I have to find a Fermat witness to compositeness of $n=21$.
I found this
The Fermat compositeness test is a primality test based on the observation that by Fermat’s little theorem if $b^{n-1} \not\equiv 1 \pmod n$ and $b \not\equiv 0 \pmod n$ then $n$ is composite. The Fermat compositeness test consists of checking whether $b^{n-1} \equiv 1 \pmod n$ for a handful of values of $b$. If a $b$ with $b^{n-1} \not\equiv 1 \pmod{n}$ is found, then $n$ is composite.
A value of $b$ for which $b^{n-1} \not\equiv 1 \pmod{n}$ is called a witness to $n$’s compositeness. If $b^{n-1} \equiv 1 \pmod n$ then $n$ is said to be pseudoprime base $b$.
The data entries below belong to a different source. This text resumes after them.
First-principles data

[rev-vdW-DF2] chalcopyrite zinc germanium diarsenide in #122: enthalpy of formation = -0.2 eV atom⁻¹; vs experimental value: formation enthalpy = -73.2 kJ/mol
[r2SCAN+U+rVV10] monoclinic InMnCaO4 in #5: net spin moment = 0.0 Bohr magnetons per atom
[r2SCAN+rVV10] cubic SnZrF6 in #225: density ρ = 3.16 g/cc, formation energy with respect to competing phases = 125 meV per atom, energy of cohesion = 5.20 eV atom⁻¹; vs experimental value: SnZrF6 (phase not stated): density = 4.21 g/cm³ (298 K)
[r2SCAN+rVV10] TiTeI in P63mc (remark: the magnetic order is undecided): net spin moment = 0.3 Bohr magnetons per atom
[r2SCAN] orthorhombic Zn2Au4Sc3 in #38: enthalpy of formation = -0.7 eV atom⁻¹
[r2SCAN] AlV2S4 in I41md: net spin moment = 0.0 Bohr magnetons per atom
[spin-polarised G0W0@r2SCAN (with PBE+U's spin-orbit coupling added)] tetragonal spinel V2MnO4 in #88, start: r²SCAN: fundamental gap from one-shot GW on top of r2SCAN with SOC included = 1.10 eV, splitting between majority- and minority-spin CBMs in r²SCAN-based G0W0 with spin-orbit interaction = 0.31 eV, E(lowest empty d) − E_CBM (G₀W₀/r²SCAN + SOC) = 0.00 eV
[PBE] Rb2LiAsO4 in Cmc21: cell volume per atom = 18 Å³ per atom; vs experimental value: volume = 16.88 Å³/atom (diffraction)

- $b=2$: $2^{20} \mod{21} \equiv 4 \mod{21}$
So $2$ is a witness to 21's compositness.
Is this correct?
Yes, that's right. It might be nice to note that this is often a very easy test to perform by hand, even if you use to different bases $b$ (which usually means $2$ and $3$).
In this case, $$ 2^{20} \equiv (2^4)^5 \equiv (-5)^5 \equiv (25)^2 (-5) \equiv 16\cdot -5 \equiv (-5)^2 \equiv 25 \equiv 4 \pmod {21}.$$ This is sufficiently simple that you might even be able to do it in your head.